> Extract provided:
Four months before her death, she was flipping through an old art magazine, saw pictures of del Cossa’s restored murals and immediately decided she and her two children would go to Ferrara to see them. (Ali Smith has said in an article in The Guardian, 8/24/14, that this is exactly the way she first became aware of the murals.) A good part of this section is devoted to the trip to Ferrara.
Now, four months later, George is in deep mourning. As in the other Section I, the narrative jumps backward and forward in time. George has effectively taken her mother’s role in looking after her younger brother while her father drowns his own sorrows in booze. And here there is a different kind of duality: her mother is dead but still very “alive” in George’s memory. Both living and dead. Both “here” and gone.
She thinks back to their trip to Ferrara when she asked her mother, “What’s the point, what’s the point of it? What’s it got to do with anything? What’s the point of art?” and her mother replied:
Art makes nothing happen in a way that makes something happen.
George learns that one of del Cossa’s paintings is in the National Gallery and, because it provides a kind of connection to her mother, she visits the painting every day, spending hours simply looking at it.
Returning to school, she meets and becomes friendly with a new girl, Helena, called “H.” The two of them are paired up to do a project on empathy and decide to base it on del Cossa’s life, imagining the details of a life they cannot know in reality. That leads the reader to ask:
Is Francesco’s spirit sent to George by design, or is George imagining Francesco’s story to make sense of her own life? There’s a chance that both – the titular both – may be true. Smith has said that the duality of the novel, in which stories run over and alongside each other, is inspired by frescoes, which often bear layers of drawings underneath what’s visible. (Sophie Gilbert, The Atlantic, 12/3/14)
The question is never expressly answered. The reader is left to consider the possibilities, to think about both.

> Task 1:
From the excerpt above, extract every question that George recalls asking her mother on the trip to Ferrara, and list them in order of appearance.
> Task 2:
According to the excerpt, what has Smith identified as the inspiration for the novel’s duality?

> Given information:
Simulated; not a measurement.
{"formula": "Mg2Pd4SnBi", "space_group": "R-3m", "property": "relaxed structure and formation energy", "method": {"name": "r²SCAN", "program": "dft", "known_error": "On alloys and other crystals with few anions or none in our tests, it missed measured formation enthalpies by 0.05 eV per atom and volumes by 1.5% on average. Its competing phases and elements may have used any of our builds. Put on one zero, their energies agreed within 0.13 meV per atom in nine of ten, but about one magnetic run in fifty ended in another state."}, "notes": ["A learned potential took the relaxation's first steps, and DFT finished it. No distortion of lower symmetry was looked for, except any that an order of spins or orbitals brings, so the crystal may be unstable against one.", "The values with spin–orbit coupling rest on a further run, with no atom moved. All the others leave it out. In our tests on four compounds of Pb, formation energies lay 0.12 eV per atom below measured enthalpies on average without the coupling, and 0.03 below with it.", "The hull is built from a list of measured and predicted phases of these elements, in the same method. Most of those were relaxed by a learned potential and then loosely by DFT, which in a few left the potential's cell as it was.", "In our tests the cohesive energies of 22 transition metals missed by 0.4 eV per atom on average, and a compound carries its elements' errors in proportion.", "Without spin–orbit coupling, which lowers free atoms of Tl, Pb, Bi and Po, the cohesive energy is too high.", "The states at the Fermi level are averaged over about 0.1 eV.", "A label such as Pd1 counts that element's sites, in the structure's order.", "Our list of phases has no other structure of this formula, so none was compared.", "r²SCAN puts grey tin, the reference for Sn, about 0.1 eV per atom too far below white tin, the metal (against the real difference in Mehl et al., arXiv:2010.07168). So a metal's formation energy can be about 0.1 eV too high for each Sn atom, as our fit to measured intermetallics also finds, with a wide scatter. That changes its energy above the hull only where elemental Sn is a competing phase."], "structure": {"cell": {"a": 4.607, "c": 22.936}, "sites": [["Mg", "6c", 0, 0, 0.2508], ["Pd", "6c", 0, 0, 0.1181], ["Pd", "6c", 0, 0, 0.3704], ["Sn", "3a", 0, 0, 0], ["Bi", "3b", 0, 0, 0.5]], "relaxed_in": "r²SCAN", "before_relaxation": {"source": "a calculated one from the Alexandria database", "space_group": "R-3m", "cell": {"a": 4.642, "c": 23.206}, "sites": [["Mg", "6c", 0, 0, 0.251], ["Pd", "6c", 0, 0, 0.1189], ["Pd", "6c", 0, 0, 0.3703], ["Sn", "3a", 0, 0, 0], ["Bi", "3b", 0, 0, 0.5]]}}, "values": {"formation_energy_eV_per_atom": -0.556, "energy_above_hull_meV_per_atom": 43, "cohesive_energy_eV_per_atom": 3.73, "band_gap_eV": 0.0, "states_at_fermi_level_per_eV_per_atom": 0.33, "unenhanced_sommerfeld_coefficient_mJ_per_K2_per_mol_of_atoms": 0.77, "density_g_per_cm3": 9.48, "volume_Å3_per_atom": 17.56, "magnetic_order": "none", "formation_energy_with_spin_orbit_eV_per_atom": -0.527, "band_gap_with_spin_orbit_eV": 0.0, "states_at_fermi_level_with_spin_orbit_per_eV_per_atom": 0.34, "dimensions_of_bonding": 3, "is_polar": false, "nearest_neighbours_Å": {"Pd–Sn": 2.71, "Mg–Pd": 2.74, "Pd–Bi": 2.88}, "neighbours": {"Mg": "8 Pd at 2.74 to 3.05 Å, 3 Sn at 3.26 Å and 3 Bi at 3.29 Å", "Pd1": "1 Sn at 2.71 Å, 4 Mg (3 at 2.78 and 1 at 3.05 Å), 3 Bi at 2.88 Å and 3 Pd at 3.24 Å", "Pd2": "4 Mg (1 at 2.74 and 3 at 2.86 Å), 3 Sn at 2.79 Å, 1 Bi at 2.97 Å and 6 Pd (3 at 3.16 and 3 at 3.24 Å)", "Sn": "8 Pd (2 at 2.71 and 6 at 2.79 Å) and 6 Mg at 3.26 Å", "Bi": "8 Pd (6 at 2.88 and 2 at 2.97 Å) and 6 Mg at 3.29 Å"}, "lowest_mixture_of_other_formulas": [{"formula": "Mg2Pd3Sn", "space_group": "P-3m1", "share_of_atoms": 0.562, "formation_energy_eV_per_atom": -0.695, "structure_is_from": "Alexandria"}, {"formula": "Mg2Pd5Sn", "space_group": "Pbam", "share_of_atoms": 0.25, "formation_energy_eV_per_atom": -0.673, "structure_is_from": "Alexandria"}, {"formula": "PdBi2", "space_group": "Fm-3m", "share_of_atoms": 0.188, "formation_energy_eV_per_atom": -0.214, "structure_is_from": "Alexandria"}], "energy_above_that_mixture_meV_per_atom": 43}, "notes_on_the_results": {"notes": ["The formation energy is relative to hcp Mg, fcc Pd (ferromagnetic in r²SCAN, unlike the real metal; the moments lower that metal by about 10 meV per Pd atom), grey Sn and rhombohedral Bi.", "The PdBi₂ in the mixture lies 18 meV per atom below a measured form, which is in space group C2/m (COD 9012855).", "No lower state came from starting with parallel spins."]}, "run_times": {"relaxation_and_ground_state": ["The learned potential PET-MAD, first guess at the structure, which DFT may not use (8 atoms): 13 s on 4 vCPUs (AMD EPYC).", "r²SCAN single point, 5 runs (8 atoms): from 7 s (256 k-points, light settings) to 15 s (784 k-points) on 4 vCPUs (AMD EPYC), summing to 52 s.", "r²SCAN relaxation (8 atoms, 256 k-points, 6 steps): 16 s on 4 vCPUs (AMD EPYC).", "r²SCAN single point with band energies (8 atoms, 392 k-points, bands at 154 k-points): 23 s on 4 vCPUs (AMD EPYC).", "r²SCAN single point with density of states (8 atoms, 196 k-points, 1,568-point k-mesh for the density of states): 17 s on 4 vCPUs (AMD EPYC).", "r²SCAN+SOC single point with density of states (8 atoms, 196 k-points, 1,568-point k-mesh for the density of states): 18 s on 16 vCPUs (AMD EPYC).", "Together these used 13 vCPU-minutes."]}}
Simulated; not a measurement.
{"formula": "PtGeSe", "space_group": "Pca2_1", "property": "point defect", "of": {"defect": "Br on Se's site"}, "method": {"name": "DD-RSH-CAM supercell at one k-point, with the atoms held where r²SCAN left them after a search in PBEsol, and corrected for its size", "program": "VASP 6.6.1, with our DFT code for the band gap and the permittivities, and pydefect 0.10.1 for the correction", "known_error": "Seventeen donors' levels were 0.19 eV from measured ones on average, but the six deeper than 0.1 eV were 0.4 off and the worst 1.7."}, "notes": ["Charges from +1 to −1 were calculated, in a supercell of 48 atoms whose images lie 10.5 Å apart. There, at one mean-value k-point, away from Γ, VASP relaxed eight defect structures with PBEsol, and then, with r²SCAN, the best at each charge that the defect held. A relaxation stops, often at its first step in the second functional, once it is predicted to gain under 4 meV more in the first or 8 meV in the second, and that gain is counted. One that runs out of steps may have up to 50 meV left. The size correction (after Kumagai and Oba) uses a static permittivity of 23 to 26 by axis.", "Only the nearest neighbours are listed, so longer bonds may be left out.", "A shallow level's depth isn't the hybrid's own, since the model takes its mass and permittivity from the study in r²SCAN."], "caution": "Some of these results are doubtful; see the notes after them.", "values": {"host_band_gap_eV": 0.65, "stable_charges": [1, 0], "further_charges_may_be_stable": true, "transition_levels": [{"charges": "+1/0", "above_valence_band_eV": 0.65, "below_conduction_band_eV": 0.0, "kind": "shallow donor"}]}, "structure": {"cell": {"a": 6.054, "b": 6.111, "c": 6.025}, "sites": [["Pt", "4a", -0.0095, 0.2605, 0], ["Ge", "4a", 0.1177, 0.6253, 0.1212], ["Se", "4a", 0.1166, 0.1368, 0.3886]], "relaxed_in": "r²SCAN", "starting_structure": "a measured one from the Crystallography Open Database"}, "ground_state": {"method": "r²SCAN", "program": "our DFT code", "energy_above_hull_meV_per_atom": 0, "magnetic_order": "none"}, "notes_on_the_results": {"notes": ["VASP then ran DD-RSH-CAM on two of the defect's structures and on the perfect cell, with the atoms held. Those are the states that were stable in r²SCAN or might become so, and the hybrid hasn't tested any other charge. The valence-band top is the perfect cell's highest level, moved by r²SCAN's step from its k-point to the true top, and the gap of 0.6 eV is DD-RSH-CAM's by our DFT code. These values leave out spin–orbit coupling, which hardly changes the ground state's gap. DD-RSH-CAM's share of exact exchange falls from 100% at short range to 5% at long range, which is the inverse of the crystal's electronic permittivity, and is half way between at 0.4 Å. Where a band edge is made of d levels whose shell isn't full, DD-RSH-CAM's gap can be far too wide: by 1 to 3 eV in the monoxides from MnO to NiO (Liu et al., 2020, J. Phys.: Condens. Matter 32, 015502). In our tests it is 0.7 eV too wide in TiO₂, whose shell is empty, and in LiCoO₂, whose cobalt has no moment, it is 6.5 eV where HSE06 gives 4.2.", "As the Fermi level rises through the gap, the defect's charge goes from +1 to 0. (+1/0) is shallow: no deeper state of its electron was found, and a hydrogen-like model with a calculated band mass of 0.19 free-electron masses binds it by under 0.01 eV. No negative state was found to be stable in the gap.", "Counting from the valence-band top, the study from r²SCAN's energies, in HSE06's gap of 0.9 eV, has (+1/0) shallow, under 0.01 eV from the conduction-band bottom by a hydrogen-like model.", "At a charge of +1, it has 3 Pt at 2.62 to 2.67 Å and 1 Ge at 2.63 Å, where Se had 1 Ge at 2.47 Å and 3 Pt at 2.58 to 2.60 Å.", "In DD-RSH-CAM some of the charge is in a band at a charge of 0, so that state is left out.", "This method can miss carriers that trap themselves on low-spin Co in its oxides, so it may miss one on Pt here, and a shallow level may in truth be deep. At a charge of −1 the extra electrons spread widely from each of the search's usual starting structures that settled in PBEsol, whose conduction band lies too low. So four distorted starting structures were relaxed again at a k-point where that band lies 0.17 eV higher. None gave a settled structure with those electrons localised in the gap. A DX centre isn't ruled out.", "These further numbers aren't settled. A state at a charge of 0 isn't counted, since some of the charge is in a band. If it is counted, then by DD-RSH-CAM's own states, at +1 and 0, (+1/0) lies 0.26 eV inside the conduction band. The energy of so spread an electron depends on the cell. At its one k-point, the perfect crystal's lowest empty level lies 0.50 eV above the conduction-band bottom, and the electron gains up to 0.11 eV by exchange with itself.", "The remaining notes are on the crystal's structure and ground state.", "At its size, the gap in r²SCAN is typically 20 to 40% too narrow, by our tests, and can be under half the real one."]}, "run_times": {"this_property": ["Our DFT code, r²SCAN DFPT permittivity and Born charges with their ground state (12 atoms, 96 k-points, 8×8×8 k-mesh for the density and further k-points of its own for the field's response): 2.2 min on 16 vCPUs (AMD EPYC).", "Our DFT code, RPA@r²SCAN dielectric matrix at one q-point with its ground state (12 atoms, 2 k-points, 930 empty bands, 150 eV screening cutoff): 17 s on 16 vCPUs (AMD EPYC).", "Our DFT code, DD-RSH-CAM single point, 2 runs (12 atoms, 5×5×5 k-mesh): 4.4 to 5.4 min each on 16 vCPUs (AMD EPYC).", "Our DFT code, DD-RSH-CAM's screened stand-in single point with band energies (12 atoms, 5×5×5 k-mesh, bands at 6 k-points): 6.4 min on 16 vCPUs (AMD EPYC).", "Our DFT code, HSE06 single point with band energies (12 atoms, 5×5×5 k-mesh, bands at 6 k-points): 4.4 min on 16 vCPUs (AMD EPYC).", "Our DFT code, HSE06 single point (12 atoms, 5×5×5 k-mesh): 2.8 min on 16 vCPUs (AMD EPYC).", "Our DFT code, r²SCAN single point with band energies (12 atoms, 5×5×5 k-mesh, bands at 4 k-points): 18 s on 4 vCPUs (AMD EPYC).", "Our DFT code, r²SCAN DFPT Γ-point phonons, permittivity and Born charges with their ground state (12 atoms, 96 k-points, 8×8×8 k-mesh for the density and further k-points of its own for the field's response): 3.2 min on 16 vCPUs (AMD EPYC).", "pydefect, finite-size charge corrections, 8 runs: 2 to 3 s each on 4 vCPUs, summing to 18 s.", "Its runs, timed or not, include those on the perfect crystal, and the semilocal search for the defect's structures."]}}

---

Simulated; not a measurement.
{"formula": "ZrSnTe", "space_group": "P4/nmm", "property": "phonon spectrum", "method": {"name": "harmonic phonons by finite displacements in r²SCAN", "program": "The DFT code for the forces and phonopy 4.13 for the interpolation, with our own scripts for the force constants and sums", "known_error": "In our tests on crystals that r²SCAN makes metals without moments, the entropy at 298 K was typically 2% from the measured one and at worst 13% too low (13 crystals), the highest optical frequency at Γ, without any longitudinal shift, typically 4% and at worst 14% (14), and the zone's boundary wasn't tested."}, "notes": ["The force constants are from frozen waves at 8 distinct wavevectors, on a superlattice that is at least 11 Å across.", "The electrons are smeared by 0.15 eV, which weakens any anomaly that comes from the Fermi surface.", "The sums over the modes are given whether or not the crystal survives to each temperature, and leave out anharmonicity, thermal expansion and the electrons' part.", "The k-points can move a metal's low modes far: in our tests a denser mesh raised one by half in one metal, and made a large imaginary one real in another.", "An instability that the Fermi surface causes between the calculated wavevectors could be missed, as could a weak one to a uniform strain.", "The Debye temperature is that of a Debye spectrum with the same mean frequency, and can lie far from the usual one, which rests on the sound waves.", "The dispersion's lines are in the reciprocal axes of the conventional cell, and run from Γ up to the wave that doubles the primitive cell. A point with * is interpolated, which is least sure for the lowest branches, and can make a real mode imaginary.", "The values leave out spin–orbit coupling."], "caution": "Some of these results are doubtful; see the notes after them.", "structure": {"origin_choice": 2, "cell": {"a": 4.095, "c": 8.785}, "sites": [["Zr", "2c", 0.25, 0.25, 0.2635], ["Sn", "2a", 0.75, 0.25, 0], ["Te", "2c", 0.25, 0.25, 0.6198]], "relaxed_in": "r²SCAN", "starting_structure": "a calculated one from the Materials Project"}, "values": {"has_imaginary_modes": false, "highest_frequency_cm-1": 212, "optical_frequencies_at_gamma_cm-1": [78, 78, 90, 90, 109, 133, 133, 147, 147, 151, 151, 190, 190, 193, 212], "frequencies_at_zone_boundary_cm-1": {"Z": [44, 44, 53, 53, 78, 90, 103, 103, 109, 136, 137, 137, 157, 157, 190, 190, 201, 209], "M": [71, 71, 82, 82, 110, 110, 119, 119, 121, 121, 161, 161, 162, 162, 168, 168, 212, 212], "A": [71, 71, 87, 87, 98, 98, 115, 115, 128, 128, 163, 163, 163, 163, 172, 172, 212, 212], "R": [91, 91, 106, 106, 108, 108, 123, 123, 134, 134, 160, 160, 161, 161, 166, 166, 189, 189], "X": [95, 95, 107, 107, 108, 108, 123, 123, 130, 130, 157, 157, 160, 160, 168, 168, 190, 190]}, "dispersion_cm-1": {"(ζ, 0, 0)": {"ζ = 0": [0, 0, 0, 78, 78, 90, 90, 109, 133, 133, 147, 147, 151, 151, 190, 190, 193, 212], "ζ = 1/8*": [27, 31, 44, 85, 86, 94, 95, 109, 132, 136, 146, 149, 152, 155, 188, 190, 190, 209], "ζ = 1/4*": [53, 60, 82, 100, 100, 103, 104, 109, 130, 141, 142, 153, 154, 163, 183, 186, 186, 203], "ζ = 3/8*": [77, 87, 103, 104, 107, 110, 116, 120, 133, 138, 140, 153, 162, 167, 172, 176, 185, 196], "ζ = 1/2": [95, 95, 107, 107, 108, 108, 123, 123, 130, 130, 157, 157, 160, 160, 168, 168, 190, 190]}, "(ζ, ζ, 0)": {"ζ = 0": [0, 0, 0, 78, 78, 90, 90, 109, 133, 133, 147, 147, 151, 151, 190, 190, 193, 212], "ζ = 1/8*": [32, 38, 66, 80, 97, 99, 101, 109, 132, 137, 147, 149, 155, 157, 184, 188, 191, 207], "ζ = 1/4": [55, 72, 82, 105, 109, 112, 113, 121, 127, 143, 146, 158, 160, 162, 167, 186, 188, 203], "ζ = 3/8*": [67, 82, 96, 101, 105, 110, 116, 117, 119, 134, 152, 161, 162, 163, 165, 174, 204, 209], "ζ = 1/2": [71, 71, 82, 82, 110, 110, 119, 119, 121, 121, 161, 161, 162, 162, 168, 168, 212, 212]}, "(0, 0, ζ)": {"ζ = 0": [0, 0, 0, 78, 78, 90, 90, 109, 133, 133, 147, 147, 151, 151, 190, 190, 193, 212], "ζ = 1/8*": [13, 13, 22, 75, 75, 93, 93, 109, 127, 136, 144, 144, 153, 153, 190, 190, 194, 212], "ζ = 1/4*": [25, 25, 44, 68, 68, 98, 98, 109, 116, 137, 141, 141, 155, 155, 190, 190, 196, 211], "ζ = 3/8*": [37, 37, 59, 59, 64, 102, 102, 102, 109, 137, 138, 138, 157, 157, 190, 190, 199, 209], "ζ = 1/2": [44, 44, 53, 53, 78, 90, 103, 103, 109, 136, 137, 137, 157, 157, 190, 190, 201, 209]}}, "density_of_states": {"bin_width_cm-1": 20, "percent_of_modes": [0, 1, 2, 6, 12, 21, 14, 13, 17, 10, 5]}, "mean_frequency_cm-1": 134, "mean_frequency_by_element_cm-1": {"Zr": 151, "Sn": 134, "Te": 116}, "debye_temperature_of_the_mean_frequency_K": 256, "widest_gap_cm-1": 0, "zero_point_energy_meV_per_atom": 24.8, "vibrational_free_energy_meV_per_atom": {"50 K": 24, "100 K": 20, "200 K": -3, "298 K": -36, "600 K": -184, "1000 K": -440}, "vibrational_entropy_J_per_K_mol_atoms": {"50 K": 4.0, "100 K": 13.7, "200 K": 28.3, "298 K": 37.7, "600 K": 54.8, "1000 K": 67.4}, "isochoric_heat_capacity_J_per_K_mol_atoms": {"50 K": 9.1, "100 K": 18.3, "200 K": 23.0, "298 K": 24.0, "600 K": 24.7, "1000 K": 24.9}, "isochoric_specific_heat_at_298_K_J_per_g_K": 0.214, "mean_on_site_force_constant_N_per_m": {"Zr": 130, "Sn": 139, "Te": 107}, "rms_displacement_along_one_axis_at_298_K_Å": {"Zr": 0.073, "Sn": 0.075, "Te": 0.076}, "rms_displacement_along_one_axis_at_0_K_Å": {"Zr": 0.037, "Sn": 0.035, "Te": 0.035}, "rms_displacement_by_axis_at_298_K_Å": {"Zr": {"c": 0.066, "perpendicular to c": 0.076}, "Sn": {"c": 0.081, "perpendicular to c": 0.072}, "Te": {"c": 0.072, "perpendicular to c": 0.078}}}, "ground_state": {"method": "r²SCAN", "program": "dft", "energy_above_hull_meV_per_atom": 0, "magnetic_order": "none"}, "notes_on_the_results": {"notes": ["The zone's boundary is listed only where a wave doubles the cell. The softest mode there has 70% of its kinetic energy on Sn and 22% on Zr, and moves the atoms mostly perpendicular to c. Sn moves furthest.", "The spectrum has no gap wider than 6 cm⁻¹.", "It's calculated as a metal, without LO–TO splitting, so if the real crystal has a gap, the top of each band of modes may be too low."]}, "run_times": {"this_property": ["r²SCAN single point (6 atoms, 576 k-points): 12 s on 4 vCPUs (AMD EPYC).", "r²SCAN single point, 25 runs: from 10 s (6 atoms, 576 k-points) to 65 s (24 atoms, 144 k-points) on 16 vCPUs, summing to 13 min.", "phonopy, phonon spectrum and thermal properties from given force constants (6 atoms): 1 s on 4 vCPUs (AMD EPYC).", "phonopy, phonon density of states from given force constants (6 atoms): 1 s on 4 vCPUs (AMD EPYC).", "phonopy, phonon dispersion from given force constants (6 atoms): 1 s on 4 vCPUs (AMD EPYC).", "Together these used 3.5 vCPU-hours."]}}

> Task output 1:
- “What’s the point, what’s the point of it?”
- “What’s it got to do with anything?”
- “What’s the point of art?”

> Task output 2:
Frescoes, which often bear layers of drawings underneath what is visible.